* [Problem description]:
Use the blog post dated Sunday, 28 April 2013 to answer these, marking your answers the same way.
(a) Which meat was in the roast the writer had for dinner?
(b) At what time was the writer knackered the night before?
(c) How often does the writer's changed prescription call for seeing the doctor, and how often was it before?

* [Excerpt provided]:
Sunday, 28 April 2013

I'm a terrible person

Both for not posting for ages and also because I've just eaten a Crunchie. I basically decided this morning that I wasn't going to exercise..I don't ever feel like it on Sunday's so I figured why fight it and then have three days of exercise fatigue where I just hate everything about it. Today isn't a fat day however, but I did just succumb to the siren shout of a Crunchie. We had a pork roast for dinner and I had breakfast too so I can't justify it..all I can do is fix it with my tea time option. I reckon if I just have like some soup and a yoghurt I'll be right as rain anyways...

I'm so tired right now which is entirely stupid. I was knackered last night at ten o' clock and I figured why bother fighting it? So I got into bed and ended up falling asleep around half past, meaning I got my full eight hours in time for a Sunday for once. Woke up this morning feeling not tired at all which is entirely unusual...and then did work. Then one post work roast later here I am absolutely shattered again. I think it might just be a combination of epic meal plus it being inherently Sunday that makes me feel like this. I'm resisting naps though..although not really sure why. I'm no good to anyone in this state.

This week has been a good week diet wise I think. I haven't been keeping a record of what I have eaten since my last post, but I have exercised everyday and not over eaten by much I don't think. Tomorrow will tell anyways as it's weigh day. The last time I signed off I think I was due at the doctors. Entirely a blight on my week but it went by without a hitch. I had to get my blood pressure taken for my contraceptive and it turns out that it's fine. Usually it's on the cusp of being high although he tells me that's probably white coat syndrome, but this time it was normal even with my heart going like a freight train with nerves. He says he 'trusts me' to keep losing weight and has changed my prescription from seeing him every three months to seeing him every six (even though I skipped out on seeing him the last two times anyway..). Good to know he thinks I'm progressing though.

* [Given material]:
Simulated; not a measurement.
{"formula": "Ni6AuZnN2", "space_group": "Fm-3m", "property": "magnetic ground state among collinear orders", "method": {"name": "r²SCAN", "program": "dft", "known_error": "On metals of V to Ni other than oxides and halides in our tests, it told rightly whether a magnet has a net moment or is an antiferromagnet in 82 of 96, made strong magnets' net moments 14% too large on average, and gave moments to 13 of 22 that have no magnetic order. Its competing phases and elements may have used any of our builds. Put on one zero, their energies agreed within 0.13 meV per atom in nine of ten, but about one magnetic run in fifty ended in another state."}, "notes": ["The moments are spins alone, and a site's is that within a sphere whose radius is about 0.4 of its atom's shortest bond.", "The values with spin–orbit coupling rest on a further run, with no atom moved and the spins started along c. All the others leave it out."], "caution": "Some of these results are doubtful; see the notes after them.", "structure": {"cell": {"a": 7.528}, "sites": [["Ni", "24d", 0, 0.25, 0.25], ["Au", "4a", 0, 0, 0], ["Zn", "4b", 0.5, 0.5, 0.5], ["N", "8c", 0.25, 0.25, 0.25]], "relaxed_in": "r²SCAN", "starting_structure": "a calculated one, made by putting other elements into a structure from the Materials Project or the Crystallography Open Database and relaxing it with the learned potential PET-OMat"}, "values": {"magnetic_order": "ferromagnetic", "kind_of_order_is_decided_in_this_method": false, "net_moment_μB_per_formula_unit": 0.46, "magnetisation_T": 0.05, "site_moments_μB": {"Ni": 0.07}, "spin_polarisation_at_fermi_level_percent": -31, "with_spin_orbit": {"net_spin_moment_μB_per_formula_unit": 0.29}, "without_it_on_the_same_k_points": {"net_spin_moment_μB_per_formula_unit": 0.36}, "list_of_orders": [{"order": "parallel spins", "energy_meV_per_magnetic_atom": 0}, {"order": "no moments", "energy_meV_per_magnetic_atom": 0.9}]}, "ground_state": {"method": "r²SCAN", "program": "dft", "energy_above_hull_meV_per_atom": 4}, "notes_on_the_results": {"notes": ["By their coarse meshes of k-points, the list's energies can be several meV off.", "The polarisation is averaged over about 0.1 eV, and is negative since it favours the minority spin.", "The magnetic order is undecided, since the lowest states are too close to rank with confidence. One of them has no moments, and the values are for another. The pairs that N bridges at over 140° are Ni–N–Ni at 3.76 Å (180°). DFT often gives a metal weak moments that the real one lacks, so this one's may not be real.", "This is the lowest state found from seven collinear starts. The list's distances and energies, per Ni, are from rougher runs with fewer k-points, on the structure relaxed from parallel spins. With the full k-points, and relaxed only where that promised a gain, the best other state lies 0.3 meV per Ni higher."]}}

* [Answer to this task]:
(a) Pork.
(b) Ten o'clock.
(c) Every six months; before, it was every three months.